Task item: In the memorial article below, what did Brett Tribble once say being in the Army was like?

Provided passage:

His Purple Heart and Bronze star, along with his combat infantry badge and coins left by mourners surrounded the photo of 1st Armored Division Spc. Brett Tribble after his memorial Wednesday. Tribble was killed last week by an explosion in Iraq. (Terry Boyd / S&S)

BAUMHOLDER, Germany — If there is such a person as Everyman, then Brett Tribble was, in a way, Everysoldier.

Tribble came in quietly, looking for a better life.

“His father said he joined up without telling anyone,” said 2nd Lt. Joshua Adelman during Tribble’s memorial service Wednesday. Though he dropped out of high school in Texas, he got his general educational development degree, Adelman said. He tried a few “trial jobs, but found nothing interesting,” he said.

That all changed when he joined the Army.

It was a fit, with Tribble finding discipline and people to teach him.

“Someone to mold him into a soldier,” said Staff Sgt. Joshuwa Tucker, his squad leader with Company B, 2nd Battalion, 6th Infantry Regiment of the Baumholder-based 2nd Brigade of the 1st Armored Division.

Tribble once observed that being in the Army “was like going to the gym and getting paid for it,” Adelman said.

Tribble was aware of the danger, and asked that no one feel sorry for him if the outcome was the same as so many who’d preceded him, according to those who remembered him. For soldiers, “dying is just as real as breathing in time of war,” Tucker said.

And it was.

Tribble, 20, a gunner from Lake Jackson, Texas, died Friday after an improvised bomb exploded near his Humvee during fighting in Ramadi, an insurgent stronghold about 60 miles northwest of Baghdad. His unit had moved up May 26 to Iraq from Kuwait where the 2-6 and other 2nd Brigade units had been held as a reserve force in Kuwait since last November.

Data:
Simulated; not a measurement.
{"reaction": "TiF4 + Al(C2H5)3 → Ti(C2H5)F3 + Al(C2H5)2F", "what": "Exchange of ligands in the gas: F on Ti changes places with C2H5 on the Al of Al(C2H5)3.", "about": "One reaction of two uncharged molecules in the gas. The first is a precursor for atomic layer or chemical vapour deposition, a fragment of one or the product of its earlier exchanges, and the other a co-reactant, etchant, by-product or radical that it may meet. Such reactions run where doses overlap, and are only analogues of those on a surface. The reaction was listed by rule, so the same pair may react faster in another way, and its molecules may never have been made. Each is taken as a monomer, though some, such as BH3 and many of Al's, dimerise. Formulas show which atoms are joined, and no multiple bonds.", "method": {"program": "PySCF 2.15.1, in Gaussian basis sets with density fitting. Elements beyond Kr have scalar-relativistic core potentials, and lighter ones no relativity.", "search": "The learned potential OrbMol-v2 searched each molecule's shapes, conformers and spins. It sought the path from random guesses with the bonds half made, and by drawing the free molecules together, and followed each saddle down on both sides. Isomers of one complex are taken to interconvert freely.", "structures": "The lowest few forms of each molecule and the lowest path's saddles were relaxed in ωB97X-D3(BJ), in def2-TZVP with def2-SVP on C and H. So were that path's intermediates, and the reactants' complex and the deepest one where the potential binds them by over 34 kJ/mol, in one whole spin. That functional also gave the harmonic vibrations (by finite differences), the dipoles, the Hirshfeld charges and the Mayer bond orders.", "energies": "Single points on those structures in def2-TZVPD, with no counterpoise correction. ωB97M-V is the main method, and each molecule has the spin that is lowest in it. Open shells are unrestricted, and so is a singlet saddle or d complex where ωB97X-D3(BJ) finds that lower. Those states were tested for stability only in that functional, from which the others start. r²SCAN has no exact exchange, and usually puts barriers too low. Spin–orbit coupling is left out, but for the levels of free O, OH and halogen atoms, which are from separate first-order PBE0 runs in our DFT code.", "CCSD(T)": "On restricted Hartree–Fock orbitals with a frozen core, in def2-TZVPP, plus MP2's change on going to def2-QZVPP. It isn't extrapolated to a complete basis. Transition metals' outer s and p shells, and the d shells of Ga to Br and In to I, are correlated in these valence bases with no counterpoise correction, which overbinds their saddles and complexes (by 9 to 26 kJ/mol, or 16 to 39%, in three tests in MP2).", "thermal_terms": "Ideal gases at 1 bar, of rigid rotors with unscaled harmonic vibrations, each in one conformer. The entropy of modes under about 100 cm⁻¹ is damped by Grimme's formula. All the methods share these terms.", "rates": "Transition-state theory from the free reactants over each saddle, with Eckart's tunnelling. That is in series with their meeting, as hard spheres 5 Å across, and with the products' parting, by detailed balance with such a meeting (or for a single product, with its falling apart at kT/h). They're forward rates, in the limit of high pressure, with any complex in a steady state. An error of 10 kJ/mol changes one eightfold at 300 °C. The shared entropies' error can be tenfold too, and isn't in the spread."}, "known_errors": ["Against measurements on small molecules, ωB97M-V missed three of our five marks. Its reaction enthalpies are off by 7 kJ/mol on average (8%) in 27 cases with no transition metal, which passed, and by 20 (24%) in 14 with one, which missed. Its 16 rates of abstraction are off threefold on average, which passed. Its 12 other rates are off twentyfold, and their changes between like cases by 106%, which missed. The worst are its only two of transition metals: Ti(NMe2)4 with NH3 is ten million times too slow, for no known reason, and Fe(CO)4 with H2, which changes spin, 20,000 times too fast. Its 20 activation energies are off by 7 kJ/mol (42%), which missed. In that order CCSD(T), which lacks that Ti case, is off by 6%, 16%, elevenfold, eightfold and 21%. Four more cases have no calculated rate. Nearly all the rates are of silanes and germanes, and none is of Mo, W, Ru, Rh or Ir, nor of an exchange between centres, a silylation, an addition to an oxo or a transfer of O.", "In 47 random cases with a rate, most of them small, a separate search from other random starts gave one over ten times higher in 1 (2%), by 300,000 times, and over ten times lower in 2."], "molecules": {"TiF4": {"spin": "singlet", "reacting_bonds": ["Ti–F 1.74 Å, order 0.98"], "charges_e": ["Ti +0.84"], "dipole_D": 0.0, "symmetry_number": 12}, "Al(C2H5)3": {"spin": "singlet", "reacting_bonds": ["Al–C 1.96 Å, order 1.03"], "charges_e": ["Al +0.57"], "dipole_D": 0.0, "symmetry_number": 3}, "Ti(C2H5)F3": {"spin": "singlet", "reacting_bonds": ["Ti–C 2.03 Å, order 1.10"], "charges_e": ["Ti +0.71"], "dipole_D": 2.0, "symmetry_number": 1}, "Al(C2H5)2F": {"spin": "singlet", "reacting_bonds": ["Al–F 1.67 Å, order 1.06"], "charges_e": ["Al +0.63"], "dipole_D": 1.93, "symmetry_number": 1}}, "reaction_enthalpy_at_298_K_kJ_mol": {"ωB97M-V": -25.2, "PW6B95-D3(BJ)": -27.2, "PBE0-D3(BJ)": -20.5, "r²SCAN-D4": -17.2, "CCSD(T)": -34.4, "range": "17.2 kJ/mol, 69% of their mean size", "signs": "agree"}, "of_which_zero_point_kJ_mol": -0.4, "reaction_entropy_at_298_K_J_mol_K": 33.4, "ωB97M-V_reaction_free_energy_at_1_bar_kJ_mol": {"100 °C": -37.6, "200 °C": -41.0, "300 °C": -44.5, "400 °C": -47.9}, "paths": [{"whole_spin": "singlet", "tries": 116, "path": "The lowest found. A lower one may exist.", "stages": [{"no_barrier": "On the potential the free reactants can fall together into an intermediate with both the old and the new bonds with no barrier. ωB97X-D3(BJ) single points at 21 places on that approach, from +5 to -88 kJ/mol over those molecules in their lowest spins, show none over 4 kJ/mol, though one between two of them wouldn't show, and that functional and basis tend to bind more than ωB97M-V does."}, {"saddle_between": "an intermediate with both the old and the new bonds and the products' complex, by descents on the potential, whose saddle is like this one", "imaginary_mode_cm-1": "53i", "enthalpy_over_the_free_reactants_at_298_K_kJ_mol": {"ωB97M-V": -57.3, "PW6B95-D3(BJ)": -61.3, "PBE0-D3(BJ)": -47.6, "r²SCAN-D4": -51.0, "range": "13.7 kJ/mol, 25% of their mean size", "signs": "agree"}, "of_which_zero_point_kJ_mol": 6.2, "entropy_at_298_K_J_mol_K": -174.1, "parting": ["Ti–F 2.19 Å, order 0.26", "Al–C 2.99 Å, order 0.03"], "forming": ["Ti–C 2.09 Å, order 1.04", "Al–F 1.72 Å, order 0.78"], "charge_on_the_first_reactants_atoms_e": -0.29, "structure_Å": "Ti 0.00 0.00 0.00; F -0.78 -0.24 -1.56; F 0.78 0.36 2.02; F -0.44 -1.54 0.78; F 1.62 0.52 -0.48; Al -0.40 0.61 3.24; C -1.17 -1.03 3.93; H -1.92 -1.42 3.22; H -1.71 -0.81 4.87; C -0.09 -2.11 4.17; H 0.68 -1.77 4.88; H -0.52 -3.04 4.57; H 0.42 -2.36 3.23; C -0.47 2.41 3.98; H 0.13 3.10 3.37; H 0.05 2.35 4.96; C -1.89 2.95 4.19; H -2.52 2.26 4.77; H -2.40 3.12 3.23; H -1.89 3.91 4.73; C -1.28 1.55 0.55; H -1.42 2.06 -0.42; H -0.79 2.29 1.21; C -2.63 1.07 1.09; H -3.06 0.29 0.44; H -3.36 1.89 1.16; H -2.57 0.62 2.10"}], "lowest_complexes_found": [{"what": "the products' complex", "enthalpy_over_the_free_reactants_at_298_K_kJ_mol": {"ωB97M-V": -148.5, "PW6B95-D3(BJ)": -152.5, "PBE0-D3(BJ)": -135.7, "r²SCAN-D4": -141.8, "range": "16.8 kJ/mol, 12% of their mean size", "signs": "agree"}, "entropy_at_298_K_J_mol_K": -170.9, "parting": ["Ti–F 2.03 Å, order 0.39", "Al–C 4.09 Å, order 0.00"], "forming": ["Ti–C 2.02 Å, order 1.17", "Al–F 1.81 Å, order 0.58"], "other_bonds_between_the_two": ["F–Al 1.83 Å, order 0.56"], "charge_on_the_first_reactants_atoms_e": -0.2}, {"what": "an intermediate with both the old and the new bonds", "enthalpy_over_the_free_reactants_at_298_K_kJ_mol": {"ωB97M-V": -70.0, "PW6B95-D3(BJ)": -76.3, "PBE0-D3(BJ)": -67.5, "r²SCAN-D4": -74.5, "range": "8.8 kJ/mol, 12% of their mean size", "signs": "agree"}, "entropy_at_298_K_J_mol_K": -176.8, "parting": ["Ti–F 2.04 Å, order 0.37", "Al–C 2.23 Å, order 0.36"], "forming": ["Ti–C 2.21 Å, order 0.76", "Al–F 1.76 Å, order 0.65"], "charge_on_the_first_reactants_atoms_e": -0.18}, {"what": "the reactants' complex", "enthalpy_over_the_free_reactants_at_298_K_kJ_mol": {"ωB97M-V": -26.7, "PW6B95-D3(BJ)": -28.4, "PBE0-D3(BJ)": -23.7, "r²SCAN-D4": -27.6, "range": "4.7 kJ/mol, 18% of their mean size", "signs": "agree"}, "entropy_at_298_K_J_mol_K": -140.4, "parting": ["Ti–F 1.80 Å, order 0.74", "Al–C 1.98 Å, order 1.00"], "forming": ["Ti–C 3.51 Å, order 0.02", "Al–F 2.13 Å, order 0.17"], "charge_on_the_first_reactants_atoms_e": 0.15}]}], "rates": {"°C": [100, 200, 300, 400], "log10_rate_constant_cm3_per_molecule_and_s": {"ωB97M-V": [-9.5, -9.6, -10.2, -10.7], "PW6B95-D3(BJ)": [-9.5, -9.6, -9.9, -10.5], "PBE0-D3(BJ)": [-9.6, -10.2, -11.0, -11.5], "r²SCAN-D4": [-9.6, -10.0, -10.7, -11.2], "range": [0.1, 0.6, 1.1, 1.0]}, "ωB97M-V_log10_chance_per_collision": [0.0, -0.1, -0.7, -1.3], "ωB97M-V_limited_at_300_°C_by": "a saddle", "ωB97M-V_tunnelling_factor_at_the_highest_saddle": [1.0, 1.0, 1.0, 1.0]}, "doubts": ["Some of these results are doubtful; see the notes after them."], "notes_on_the_results": {"doubts": ["Its highest saddle lies below the free reactants in electronic energy, where transition-state theory overstates the rate."]}, "run_times": ["search over shapes, conformers and spins, with the learned potential OrbMol-v2, 4 runs (5 to 22 atoms): 16 to 98 s each on 4 vCPUs (AMD EPYC, Intel Xeon).", "ωB97X-D3(BJ) relaxations and vibrations, and single points in four functionals, in PySCF, 4 runs (5 to 22 atoms): 105 to 856 s each on 8 vCPUs (AMD EPYC, Intel Xeon).", "search for a reaction's path, with the learned potential OrbMol-v2 (27 atoms): 1,454 s on 16 vCPUs (AMD EPYC).", "ωB97X-D3(BJ) single points along a path, in PySCF (27 atoms): 823 s on 16 vCPUs (AMD EPYC).", "ωB97X-D3(BJ) saddle search and vibrations, and single points in four functionals, in PySCF (27 atoms): 2,228 s on 16 vCPUs (AMD EPYC).", "ωB97X-D3(BJ) relaxation of a complex, its vibrations, and single points in four functionals, in PySCF, 3 runs (27 atoms): 2,547 to 3,940 s each on 16 vCPUs (AMD EPYC, Intel Xeon).", "CCSD(T) in a triple-zeta basis, and MP2 in that and a quadruple-zeta one, in PySCF (5 atoms): 162 s on 8 vCPUs (AMD EPYC).", "CCSD(T) in a triple-zeta basis, and MP2 in that and a quadruple-zeta one, in PySCF (22 atoms): 1,993 s on 32 vCPUs (AMD EPYC).", "CCSD(T) in a triple-zeta basis, and MP2 in that and a quadruple-zeta one, in PySCF, 2 runs (11 to 16 atoms): 998 to 1,006 s each on 16 vCPUs (AMD EPYC)."]}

Solution for this task: Going to the gym and getting paid for it.